By Jim Davis on March 10, 2010
Brendan Desjardins, who is backstopping the Arkansas Razorbacks at this week’s D3 National Tournament, is the antithesis of Clemson’s Dave Werner, Catholic’s Kevin Pecca, Kennesaw State ’s Jerry Holden and the other Top Guns of the South. While they try to bury the puck in the net, Desjardins does everything in his power to keep it out.
He’s doing a very good job of it, too. During the regular season he was No. 1 in goals against average (2.33) among D3 goalies with at least 1,000 minutes of playing time and fifth in wins (14, many of them against D2 teams). And he has five shutouts this season.
Even in the Razorback’s 7-1 loss to Colorado today Desjardins played well. Two of the goals against came on power plays and two caromed off players into the net. “Our goaltender stood on his head,” said Arkansas coach Rick Desjardins, who also is Brendan’s dad. “We had 20 shots on us in the first period and only trailed 1-0.”
Brendan’s strong play this season came after a shaky start for the Arkansas junior, who is on the Dean’s List. It had been two years since he last played organized hockey, with a junior team in Dallas.
“He was a bit rusty,” says Rick, a goaltender himself in the past. “Four of our five losses were in December or earlier. If he played then the way he did later, we would’ve probably won those games . . . The goals he gave up in our last four games [prior to nationals] were all good goals, and three of the four were on the power play.”

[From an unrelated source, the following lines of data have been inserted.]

Simulation summary

We ran r2SCAN+D3(BJ) on Pt₅PdS₁₂ in C2/m (uniaxial strain ε = +0.8% along [100]) and found that its energy relative to the unstrained cell is 0.584 meV/atom and its uniaxial stress, positive in tension is 1.262 GPa.
We ran DFT (r2SCAN) on Mg₂TiSiN₄ in Pmn2₁ (+1.5% (001) biaxial strain, out-of-plane dimension fixed) and found that its energy relative to the unstrained cell is 6.086 meV/atom and its mean in-plane stress, positive in tension is 5.827 GPa.
We ran GFN1-xTB (tight binding) on a sheet of GaB3N2P2 (-1% uniaxial strain in its plane, at right angles to a shortest lattice vector) and found that its energy relative to the unstrained cell is 1.008 meV/atom and its uniaxial stress, positive in tension is -1.573 N/m.
We ran PET-OMat-S (machine-learned potential) on CaNi₃Si₂ in P6/mmm ((101̄0) biaxial strain, ε = +2%) and found that its energy relative to the unstrained cell is 8.322 meV/atom and its mean in-plane stress, positive in tension is 4.603 GPa.
When TiNbMo₁₄ in Cmmm (uniaxial strain ε = +3% along [001]) is calculated with DFT (PBEsol) (remark: doubtful), the energy relative to the unstrained cell is 11.71 meV/atom.
We ran PET-MAD-S 1.6+D3(BJ) (machine-learned potential) on HfZr₂Se₆ in P3̄1c ((0001) biaxial strain, ε = -1%) and found that its energy relative to the unstrained cell is 2.206 meV/atom and its mean in-plane stress, positive in tension is -1.390 GPa.
We ran DFT (PBEsol) on CrCo₂PdN in P4/mmm (uniaxial strain ε = +0.8% along [001]) (remark: doubtful: two programs disagree under PBEsol) and found that its energy relative to the unstrained cell is 0.861 meV/atom and its uniaxial stress, positive in tension is 3.116 GPa.
We ran SevenNet-l3i5 (machine-learned potential) on UFe₂Si₂ in I4/mmm (+2.25% (001) biaxial strain, out-of-plane dimension fixed) and found that its energy relative to the unstrained cell is 17.93 meV/atom and its mean in-plane stress, positive in tension is 8.498 GPa.
We ran EAM (force field) on TiW2Mo4Al in R3m (+2% uniaxial strain along [0001]) and found that its energy relative to the unstrained cell is 4.894 meV/atom and its uniaxial stress, positive in tension is 4.760 GPa.
When MoSeTe in Cm (-1.5% biaxial strain in the (100) plane, other dimensions held) is calculated with r2SCAN+rVV10, the energy relative to the unstrained cell is 6.792 meV/atom and the mean in-plane stress, positive in tension is -3.030 GPa.
We ran DFT (r2SCAN) on YTaO₄ in Cmc2₁ (+3% uniaxial deformation along [001], cell otherwise fixed) and found that its energy relative to the unstrained cell is 8.296 meV/atom and its uniaxial stress, positive in tension is 6.938 GPa.
When SrNiMnGe₂ in I4̄m2 (-1.5% (110) biaxial strain, out-of-plane dimension fixed) is calculated with GAM (remark: doubtful), the energy relative to the unstrained cell is 4.953 meV/atom and the mean in-plane stress, positive in tension is -2.289 GPa.
When GeSnTe2 in P4/mmm (+3% shear strain between [001] and [110]) is calculated with PET-OMat-S (machine-learned potential), the energy relative to the unstrained cell is 1.075 meV/atom and the shear stress is 0.377 GPa.
When Mn₅Co₆Si in Immm ((001) biaxial strain, ε = +1.5%) is calculated with DFT (PBEsol) (remark: doubtful), the energy relative to the unstrained cell is 6.757 meV/atom.
When Co₉B₂Ge₄ in I4̄2m (uniaxial strain ε = +3% along [001]) is calculated with SevenNet-0 (machine-learned potential), the energy relative to the unstrained cell is 4.719 meV/atom and the uniaxial stress, positive in tension is 4.583 GPa.
We ran DFT (PBEsol) on Ga₄Al₂As₃Bi₃ in P3m1 (+1.8% [112̄0]/[0001] shear strain) and found that its energy relative to the unstrained cell is 0.679 meV/atom and its shear stress is 0.444 GPa.
We ran DFT (r2SCAN) on In₅GaAs₂Sb₄ in Cm ((010) biaxial strain, ε = -0.5%) and found that its energy relative to the unstrained cell is 0.498 meV/atom and its mean in-plane stress, positive in tension is -0.459 GPa.
We ran DFT (PBEsol) on Mg₂FeH₆ in Fm3̄m (+6.75% [110]/[001] shear strain) and found that its energy relative to the unstrained cell is 6.454 meV/atom and its shear stress is 4.315 GPa.
When In2Al5P5Sb2 in R3m (+3% uniaxial strain along [11-20], other dimensions held) is calculated with DFT (PBEsol), the energy relative to the unstrained cell is 7.822 meV/atom and the uniaxial stress, positive in tension is 3.391 GPa.
When Hg₂Cd₃Se₄Te in Imm2 ((100) biaxial strain, ε = -2%) is calculated with MACE-MPA-0 (machine-learned potential), the energy relative to the unstrained cell is 4.850 meV/atom and the mean in-plane stress, positive in tension is -1.216 GPa.
When Ga₂STe₂ in Imm2 (+1.5% (100) biaxial strain, out-of-plane dimension fixed) is calculated with PET-OMAD-S+D3(BJ) (machine-learned potential), the energy relative to the unstrained cell is 3.295 meV/atom and the mean in-plane stress, positive in tension is 1.300 GPa.
When double perovskite Sr₂AlNbO₆ (uniaxial strain ε = +1.2% along [111]) is calculated with DFT (PBEsol), the energy relative to the unstrained cell is 1.516 meV/atom and the uniaxial stress, positive in tension is 3.445 GPa.
We ran vdW-DF2 on GaIn₄As₂Sb₃ in I4̄m2 (uniaxial strain ε = +2% along [100]) and found that its energy relative to the unstrained cell is 1.651 meV/atom and its uniaxial stress, positive in tension is 0.818 GPa.
We ran DFT (PBEsol) on Cd3HgS2Se2 in R3m (+1.6% biaxial strain in the (11-20) plane) and found that its energy relative to the unstrained cell is 3.220 meV/atom and its mean in-plane stress, positive in tension is 1.322 GPa.
When RbYS₂ in R3̄m (+3.6% [112̄0]/[0001] shear strain) is calculated with DFT (PBEsol), the energy relative to the unstrained cell is 3.033 meV/atom and the shear stress is 1.020 GPa.
We ran DFT (PBEsol) on D019 Fe₃Ga in P6₃/mmc (uniaxial strain ε = -1% along [0001]) and found that its energy relative to the unstrained cell is 1.106 meV/atom and its uniaxial stress, positive in tension is -2.629 GPa.
We ran MACE-MPA-0 (machine-learned potential) on Zr₄Ir₄Si₃Ge in Pm (uniaxial strain ε = -1.5% along [100]) and found that its energy relative to the unstrained cell is 2.329 meV/atom and its uniaxial stress, positive in tension is -3.011 GPa.
When SiO₂ in Cc ((001) biaxial strain, ε = +1.5%) is calculated with Tersoff (force field), the energy relative to the unstrained cell is 3.178 meV/atom and the mean in-plane stress, positive in tension is 2.155 GPa.
When epsilon-TaN in P6̄2m (+3.6% [11̄00]/[112̄0] shear strain) is calculated with PET-OMAD-S (machine-learned potential), the energy relative to the unstrained cell is 6.658 meV/atom and the shear stress is 5.120 GPa.
When α-PbO in P4/nmm (-1% uniaxial strain along [110]) is calculated with DFT (LDA), the energy relative to the unstrained cell is 0.847 meV/atom and the uniaxial stress, positive in tension is -1.434 GPa.
When In₂SbAs in P4̄m2 (uniaxial strain ε = +1% along [110]) is calculated with DFT (r2SCAN), the energy relative to the unstrained cell is 0.323 meV/atom and the uniaxial stress, positive in tension is 0.397 GPa.
We ran PET-OMAD-S+D3(BJ) (machine-learned potential) on 87R-SiC ((0001) biaxial strain, ε = +1.6%) and found that its energy relative to the unstrained cell is 9.285 meV/atom and its mean in-plane stress, positive in tension is 8.837 GPa.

An aggressive goaltender who challenges shooters, Brendan is also a classic butterfly netminder. At 6-1 he gives the shooter very little net to shoot at. “He has excellent fundamentals,” says Rick, referring to Brendan’s ability to square up to the shooter, cut down angles and control rebounds.
“A lot of goalies are good athletes, or do one thing or another well. He is a balanced goalie; no weaknesses. He’s very difficult to score against on penalty shots or breakaways.”
Rick says Brendan works with a handful of young goalies in the Dallas area and is an instructor at hockey schools and camps, which helps him identify areas in his own game to work on.
On Dec. 12, Brendan proved he was all the way back from his hiatus from the rink when the Razorbacks faced Missouri State ’s top D2 team on the road. Arkansas won 4-3 and Brendan stopped 44 of 47 shots. “There were 1,500 people in the stands and he was the best player on the ice,” says dad.
“It’s nice to be going into nationals now. He’s on top of his game, and that’s good for our team.”